In 2008, Terra Firma hired the guy who ran the company which makes Cillit Bang and Air Wick to turn EMI Music around. But now the record label finds itself seeking a reported £100 million to avoid breaching banking covenants.
So now executive chairman Elio Leoni-Sceti is on his way out; he’s being replaced by Charles Allen, the former CEO of the UK’s top commercial broadcaster ITV (LSE: ITV), on March 31. Allen has chaired the board since January 2009.
EMI, in its announcement, says Leoni-Sceti, who had been CEO of household goods maker Reckitt Benckiser, “has successfully led EMI Music through the first phase of its operational turnaround” – but there’s no explanation for the change, nor what phase two involves. “My job here is now done and it is time for me to move on,” says Leoni-Sceti, who has the cover interview in Management Today.
Indeed, within EMI Group itself, fortunes are looking up – 2008/09 earnings rose 7.4 percent to £1.56 billion, with recorded music (EMI Music) sales up 4.6 percent and music publishing (EMI Music Publishing) up 14.6 percent). The 2009/10 performance is likely to be better, benefitting from Beatles reissues including that Rock Band game.
But Terra Firma last year wrote off 90 percent of the $4.7 billion it spent on EMI in 2007 – ultimately, the label will be on high alert for yet more, wider changes.

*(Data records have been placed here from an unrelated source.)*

Simulation summary

* freestanding (011)-oriented nonpolar Pbcn Hf0.5Zr0.5O2 thin film with a thickness of 3 cation layers, 4.9 x 5.7 x 5.2 Å reference cell for hkl, interleaved Hf and Zr planes, uncovered surfaces: one-shot HSE06 on r2SCAN+rVV10 orbitals and geometries (remark: not checked against measurements) energy of the crystal that it was cut from relative to the bulk monoclinic (P21/c) phase 82.2 meV per cation
* Si(100)-(2×1):F with F–Si–Si–F dimers, surface Si atom (bonded to F and 3 Si; 1.5 Å below the surface's top heavy atom; one of 8 alike): HSE06 ΔSCF on r2SCAN+rVV10 geometries core-level Si 2p3/2 binding energy (from the vacuum level, calibrated to one measured line) 106.81 eV, core-level Si 2p3/2 binding-energy shift (relative to the substrate's own line) 1.09 eV
* gaseous ZrCpCl2⁺, singlet, cation of: dichloro(cyclopentadienyl)zirconium: ωB97X-D3(BJ) shortest Zr-C distance (center to ligand) 2.417 Å, longest Zr-C distance (center to ligand) 2.454 Å, Zr-Cl distance (center to ligand) 2.295 Å, Cl-Zr-Cl angle 116 degrees, Cl-Zr-Cp angle 119 degrees
* amorphous carbon-doped silicon oxide (SiCOH) with a methyl/Si molar ratio of unity (represented by Si22C22O33H66), one Ne atom, closest guest–host pair Ne···H at 2.48 Å, in one cell's bottleneck centred 1.56 Å from the nearest atom of the glass without the guest: r2SCAN+rVV10 (remark: not checked against measurements; the glass is a bond-switching model) barrier to permeation (highest point of the easiest path through the glass, relative to the free gas) 0.02 eV, barrier to diffusion (highest point of the easiest path through the glass, relative to the lowest site) 0.14 eV, zero-point correction to the barrier to permeation 0.01 eV
* decomposition of surface-bound CFO to surface-bound CO and fluorine adatom on Rh(211): RPBE//rev-vdW-DF2 (remark: not checked against measurements) reaction energy (each species adsorbed separately) -1.14 eV
* noncrystalline SiO2 with a mixed termination of Me3SiO (2.1 per nm²) and OH (2.1 per nm²), etch step (*O)3Si(OSi(CH3)3) + HCl(g) → (*O)2SiCl(OSi(CH3)3) + *OH (HCl breaking the Si-O back bond), reaction site: Si, initial bonds to O: 1.59, 1.61, 1.65 and 1.65 Å, bond broken: 1.65 Å, cell area: 1.45 nm²: r2SCAN+rVV10 (remark: this method missed its lab check on barriers; one patch of a glass that a learned potential made; one site of one small amorphous model) activation barrier (from the adsorbed state) 1.54 eV, transition-state energy (relative to the separated reactants) 1.17 eV, reverse barrier 2.15 eV
* cubic Cu (space group Fm-3m), substitutional Bi (Bi_Cu): LAK + defect scattering theory residual resistivity in the dilute limit 4.90 μΩ cm per at.%
* bare, unpassivated amorphous InGaZnO4, Cl atom (bonded to In, and to Zn of the surface) of intact adsorbed InCl3, surface coverage 0.86 nm⁻²: r2SCAN ΔSCF on r2SCAN+rVV10 geometries (remark: its lab check passed, but had no case like this; one small patch, and a learned potential made the glass) core-level Cl 2p3/2 binding energy (from the vacuum level of the adsorbate-free surface, calibrated to one measured line) 204.75 eV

Simulation summary

an O vacancy near the interface of amorphous Al2O3 on bixbyite In2O3(001), 1.9 Å into the amorphous Al2O3 from interface 1, at a site bonded to 3 Al
functional: HSE06
remark: one site in one model; shallow levels aren't counted; includes a wider rearrangement of the stack; a lower structure may be missing
stable charge state across the band gap of bixbyite In$_2$O$_3$: 2 e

N12-SX predicts that MgCePd2P2 in #164 has a calculated smallest direct gap of 0.665 eV. r²SCAN predicts that NaCuSe in #194 has a formation energy of -0.74 eV per atom. r2SCAN+rVV10 gives C20H16Br2 in #2 (+1.6% isotropic strain within the (001) plane) a calculated smallest direct gap of 3.387 eV. PBEsol gives Fe2P2O7 in #14 (remark: doubtful: the gap is so narrow that the bands may be crossed or inverted) a calculated band gap of 0.08 eV. HSE06 gives ordered Sr0.5Ca0.5Se2 in #125 a density of 4.698 g/cm³, a mean distance to the nearest neighbour of 2.640 Å, a lattice constant a of 6.342 Å, a lattice constant c of 7.797 Å and a mean distance from the Se site to its first shell of neighbours of 2.385 Å. r²SCAN gives Ti3Si2GeN8 in Cm (at 10 GPa) (remark: doubtful) a hole mass (harmonic mean over directions) of 0.789 m_e. HSE06+D3 gives AlSCl in R3m (+1.6% uniaxial strain along [11-20]) an onset of strong absorption (10 per μm) of 6.023 eV, a reflectance at 589 nm of 9.995 %, a refractive index at 589 nm of 1.925, an extinction coefficient at 589 nm of 0.000, a refractive index at 193 nm of 2.692 and an extinction coefficient at 193 nm of 0.287. MS1 predicts that Bi in #62 (remark: doubtful) has a calculated band gap of 0.00 eV. Experimentally, Bi (phase not stated) has a band gap of 0.8 eV (monolayer, planar honeycomb bonded to SiC(0001), topologically nontrivial gap). PBEsol+D3(BJ) gives ZnInGaSe3Te in #1 (+1.2% strain applied along the [100] axis) a hole mass (harmonic mean over directions) of 0.282 m_e. PBE predicts that ScV2BSi in #63 has a formation energy of -0.28 eV per atom. SevenNet-l3i5 (machine-learned potential) predicts that CuMoSe4 in #1 (P1 ordering, 67% unlike pairs) has a formation energy of -0.19 eV per atom. rSCAN gives Bi2O2S in #58 (+1.5% isotropic strain within the (100) plane) a mean electron effective mass of 0.22 electron masses.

If Terra Firma loses control of EMI to its financier Citigroup, the bank may yet decide to break up or sell the label.
Leoni-Sceti undid some of the digital moves put in motion prior to his arrival – EMI hired high-profile Cory Ondrejka (Linden Labs) and Doug Merrill (Google) as digital strategy SVP and digital VP, before he bid them goodbye, wiping out digital as a standalone unit, replacing them instead with eight, more junior marketing execs.